In fact, forget about kids; this film should be required viewing for any student in the cognitive fields. For example, I’d quiz my students on where they think the unidentified emotion control center is in the brain. (I assume this may be the cingulate cortex, specifically the amygdala). Or maybe ask where the memories would be stored? (I’d go with the medial temporal lobe, including the hippocampus and amygdala).

Indeed, knowing how much research went into this film, I can only hope your animators were given honorary degrees in neuroscience.

Yet some things are never convincingly dealt with:

  • Riley is not really the main character of the film, she is more of the setting in which the emotional characters are the prime players
  • All the emotions except “Sadness” are nuanced, expressing degrees of intensity and valence, and even exhibiting mixed emotions. “Joy” in particular shows hints of sadness, fear, and anger
  • The “islands of personality” are really social schema that structures Riley’s memories and emotions of events and facts

Ironically, the biggest problem I had with the film emerged from the biggest compliment I can give. It goes something like this:

A main metaphor in the film is “communication.” Brilliantly taking creative license with the comic-strip motif of thought bubbles, thought becomes crystalized into memory bubbles that are colored by emotion.

Of course, graphic thought bubbles, where the character’s inner speech is made visible to the reader, won’t work in a film. And while emotion neurons do communicate via chemical and electrical signals, the viewer needs a way to eavesdrop on what’s being “said.” So it makes perfect sense to give the emotions mouths, to speak to each other in a language the viewer can understand.

But halfway through the film, having checked off the cognitive motifs the film presented, I started paying closer attention to the way the emotions were, as they say, fleshed out.

Pixar brilliantly combined the metaphors of “thought bubbles,” and the actual bubble-like containers (vesicles) of chemicals released in the neuron that are jolted into action, communicating electro-chemical signals from one of a billion neurons via possibly more than of 250 trillion circuits (synapses).
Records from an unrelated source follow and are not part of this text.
Simulation summary

The reaction Al* + 3 F* + 3 Sn(acac)2(g) → Al vacancy + Al(acac)3(g) + 3 SnF(acac)(g) at a top Al atom (originally bonded to 5 F) on α-AlF3, (11-20) surface (1.39 nm² cell) was studied in RPBE//r2SCAN+rVV10 (remark: r2SCAN+rVV10 missed its lab check on which materials etch), where its overall reaction energy per atom removed equals 0.33 eV.

Within RPBE//r2SCAN+rVV10, the etch reaction ZnCl2(s) + HNMe2(g) → ZnCl(NMe2)(g) + HCl(g) of bulk ZnCl2 (Pna21) (remark: only r2SCAN+rVV10 has a lab check's verdict) is found to have an overall reaction energy per atom removed of 1.71 eV.

Within rev-vdW-DF2//r2SCAN+rVV10, the etch reaction ScF3(s) + 3 H(Me2amd)(g) → Sc(Me2amd)3(g) + 3 HF(g) (Me2amd = N,N'-dimethylacetamidinate) of ScF3 (bulk) (Pm-3m) (remark: only r2SCAN+rVV10 has a lab check's verdict) is found to have an overall reaction energy per atom removed of 4.44 eV.

The reaction Zn* + 2 F* + 2 HCOOH(g) → Zn vacancy + Zn(HCOO)2(g) + 2 HF(g) at a top Zn atom (originally bonded to 4 F and 1 O) on fluorinated wurtzite ZnO(10-10), with 11.9 F per nm² (1.34 nm² cell) was studied in RPBE//r2SCAN+rVV10 (remark: r2SCAN+rVV10 missed its lab check on which materials etch; the surface is metastable, as it has a lower form), where its overall reaction energy per atom removed equals 1.24 eV.

Within r2SCAN+rVV10, the reaction Mg* + 2 F* + DME(g) → Mg vacancy + MgF2(DME)(g) (DME = 1,2-dimethoxyethane) at a top Mg atom (originally bonded to 5 F) on MgF2(110) (1.58 nm² cell) (remark: not checked against measurements) is found to have an overall reaction energy per atom removed of 4.39 eV.

Within rev-vdW-DF2//r2SCAN+rVV10, the etch reaction NiCl2(s) + CH3OH(g) → NiCl(OCH3)(g) + HCl(g) of bulk NiCl2 (R-3m) (remark: only r2SCAN+rVV10 has a lab check's verdict) is found to have an overall reaction energy per atom removed of 2.46 eV.

The reaction In* + 3 F* + SiBr4(g) → In vacancy + InF2Br(g) + SiFBr3(g) at a top In atom (originally bonded to 3 O and 3 F) on F-covered bixbyite In2O3(111) with 3.4 F atoms per nm² (1.78 nm² cell) was studied in HSE06-D3(BJ)//r2SCAN+rVV10 (remark: r2SCAN+rVV10 missed its lab check on which materials etch), where its overall reaction energy per atom removed equals 4.79 eV.

Within rev-vdW-DF2//r2SCAN+rVV10, the reaction Ga* + 3 F* + 3 HCl(g) → GaCl3(g) + 3 HF(g) at the added Ga atom (originally bonded to 6 F) on GaF3(01-12) with an extra GaF3 formula unit (2.01 nm² cell) (remark: r2SCAN+rVV10 missed its lab check on which materials etch) is found to have an overall reaction energy per atom removed of 1.05 eV.

The reaction Ga* + 3 F* + 2 CH3COOH(g) → Ga vacancy + GaF(CH3COO)2(g) + 2 HF(g) at a top Ga atom (originally bonded to 3 F and 2 O) on fluorinated β-Ga2O3(010), with 11.6 F per nm² (1.37 nm² cell) was studied in r2SCAN+rVV10 (remark: this method missed its lab check on which materials etch; the surface is metastable, as it has a lower form), where its overall reaction energy per atom removed equals 4.20 eV.

The reaction Hf* + 4 F* + PMe3(g) → Hf vacancy + HfF4(PMe3)(g) at a top Hf atom (originally bonded to 6 F) on HfF4(100) (1.52 nm² cell) was studied in HSE06-D3(BJ)//r2SCAN+rVV10 (remark: not checked against measurements), where its overall reaction energy per atom removed equals 2.25 eV.

Within HSE06-D3(BJ)//r2SCAN+rVV10, the reaction Hf* + 4 Cl* + Htfac(g) → Hf vacancy + HfCl3(tfac)(g) + HCl(g) (tfac = trifluoroacetylacetonate) at a top Hf atom (originally bonded to 4 O and 3 Cl) on Cl-covered monoclinic HfO2(-111), 9.2 Cl atoms/nm² (1.31 nm² cell) (remark: r2SCAN+rVV10 missed its lab check on which materials etch; includes the strain of a crowded layer; may include a rearrangement of the surface) is found to have an overall reaction energy per atom removed of 1.63 eV.

Within ωB97M-V//r2SCAN+rVV10, the reaction Zr* + 4 F* + 2 THF(g) → Zr vacancy + ZrF4(THF)2(g) at a top Zr atom (originally bonded to 6 F) on β-ZrF4(100) surface (1.54 nm² cell) (remark: not checked against measurements) is found to have an overall reaction energy per atom removed of 1.52 eV.

The etch reaction ZnF2(s) + 2 NH3(g) → ZnF2(NH3)2(g) of ZnF2 (bulk) (P42/mnm) was studied in RPBE//r2SCAN+rVV10 (remark: only r2SCAN+rVV10 has a lab check's verdict), where its overall reaction energy per atom removed equals 0.10 eV.

The reaction Li* + F* + SiCl4(g) → Li vacancy + LiCl(g) + SiFCl3(g) at a top Li atom (originally bonded to 5 F) on LiF(100) (1.18 nm² cell) was studied in ωB97M-V//r2SCAN+rVV10 (remark: r2SCAN+rVV10 missed its lab check on which materials etch), where its overall reaction energy per atom removed equals 3.17 eV.

The reaction Al* + 3 F* + HBr(g) → Al vacancy + AlF2Br(g) + HF(g) at a top Al atom (originally bonded to 3 O and 3 F) on F-terminated α-Al2O3(0001) (15.3 F/nm²) (1.37 nm² cell) was studied in RPBE//r2SCAN+rVV10 (remark: r2SCAN+rVV10 missed its lab check on which materials etch), where its overall reaction energy per atom removed equals 2.64 eV.

Within HSE06-D3(BJ)//r2SCAN+rVV10, the reaction La* + 3 F* + 2 Zn(C2H5)2(g) → La vacancy + LaF(C2H5)2(g) + 2 ZnF(C2H5)(g) at a top La atom (originally bonded to 9 F) on LaF3(0001) (1.33 nm² cell) (remark: r2SCAN+rVV10 missed its lab check on which materials etch) is found to have an overall reaction energy per atom removed of 8.80 eV.

Within rev-vdW-DF2//r2SCAN+rVV10, the reaction In* + 3 F* + 2 CO(g) → In vacancy + InF3(CO)2(g) at a top In atom (originally bonded to 6 F) on InF3(01-12) (1.17 nm² cell) (remark: not checked against measurements) is found to have an overall reaction energy per atom removed of 3.48 eV.

Within HSE06-D3(BJ)//r2SCAN+rVV10, the etch reaction ZrF4(s) + 3 HBr(g) → ZrFBr3(g) + 3 HF(g) of ZrF4 (bulk) (C2/c) (remark: only r2SCAN+rVV10 has a lab check's verdict) is found to have an overall reaction energy per atom removed of 2.62 eV.

The etch reaction SnF4(s) + HNMe2(g) → SnF3(NMe2)(g) + HF(g) of SnF4 (bulk) (I4/mmm) was studied in RPBE//r2SCAN+rVV10 (remark: only r2SCAN+rVV10 has a lab check's verdict), where its overall reaction energy per atom removed equals 0.69 eV.

The reaction Y* + 3 HCl(g) + NH3(g) → Y vacancy holding 3 H + YCl3(NH3)(g) at a top Y atom (originally bonded to 5 O) on bare bixbyite Y2O3(111) surface (1.94 nm² cell) was studied in ωB97M-V//r2SCAN+rVV10 (remark: not checked against measurements), where its overall reaction energy per atom removed equals -1.59 eV.

The reaction Al* + 3 F* + SiI4(g) → Al vacancy + AlF2I(g) + SiFI3(g) at a top Al atom (originally bonded to 4 F and 2 O) on AlOF in the amorphous phase (in a rebuilt form of the surface, 1.39 nm² cell) was studied in ωB97M-V//r2SCAN+rVV10 (remark: r2SCAN+rVV10 missed its lab check on which materials etch; one site of one small amorphous model), where its overall reaction energy per atom removed equals 5.14 eV.

The reaction Co* + 2 Cl* + 2 NH3(g) → Co vacancy + CoCl2(NH3)2(g) at a top Co atom (originally bonded to 5 Cl) on CoCl2(10-14) (1.49 nm² cell) was studied in rev-vdW-DF2//r2SCAN+rVV10 (remark: not checked against measurements; another spin state is close in energy), where its overall reaction energy per atom removed equals 0.08 eV.

The etch reaction CuCl2(s) + 2 PMe3(g) → CuCl2(PMe3)2(g) of bulk CuCl2 (C2/m) was studied in HSE06-D3(BJ)//r2SCAN+rVV10 (remark: only r2SCAN+rVV10 has a lab check's verdict), where its overall reaction energy per atom removed equals -0.88 eV.

Within RPBE//r2SCAN+rVV10, the reaction Zr* + 4 F* + CO(g) → Zr vacancy + ZrF4(CO)(g) at a top Zr atom (originally bonded to already come out onto the surface, 6.4 Å from its site, and has 6 F) on fluorinated (-111) surface of monoclinic ZrO2 with 18.0 F atoms per nm² (in a rebuilt form of the surface, 1.33 nm² cell) (remark: not checked against measurements; the surface has many rebuilt forms, and lower ones may exist; the surface is metastable, as it has a lower form) is found to have an overall reaction energy per atom removed of 0.80 eV.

The microscopic appearance of neurons and synapses, and the visible close-up view of human skin, creates a literally scintillating effect. The neuron fibers covering the emotion’s bodies quiver with energy, especially “Joy.” The fibers don’t mimic hair that moves because of air; they mimic how neurons discharge and absorb chemicals and electric volts.

This is a very powerful notion handled in an exquisitely subtle way. The feeling was not unlike biting into my favorite chocolate, Chuao’s “Firecracker.” It’s dark chocolate laced with pepper and a teeny amount of popping candy. The main taste is richly decadent chocolate but, after a few seconds, you get a subtle yet lingering explosion in the mouth. It’s an aftertaste that literally pops up surprisingly, even though you know it’s going to come.

Hence, some disappointments.

There was no room for “surprise,” one the six basic emotions named by Pixar’s chief advisor on emotion, Paul Ekman. That omission makes for awkward expressions when the emotions react to various events.

And even more fundamental is not dealing with “love.” I can’t blame Doctor for not tackling “love” when scientists are having difficulty in identifying “love” as being either an emotion or a drive, like hunger. But without “love” there would be no family “island,” no social attachments. Her parents didn’t comfort Riley when she lost a game because they’re sad for her; they’re sad for her because they love her. Riley doesn’t want to return to Minnesota because she’s sad; she’s sad because she loves and misses her friends. A continuum of love for family and friends will define Riley’s values and how she relates to herself and society.

When “surprise” hooks up with “joy” and “love,” you also have the basis for aesthetics.

There are points to debate, but the bottom line is that I “loved” this film.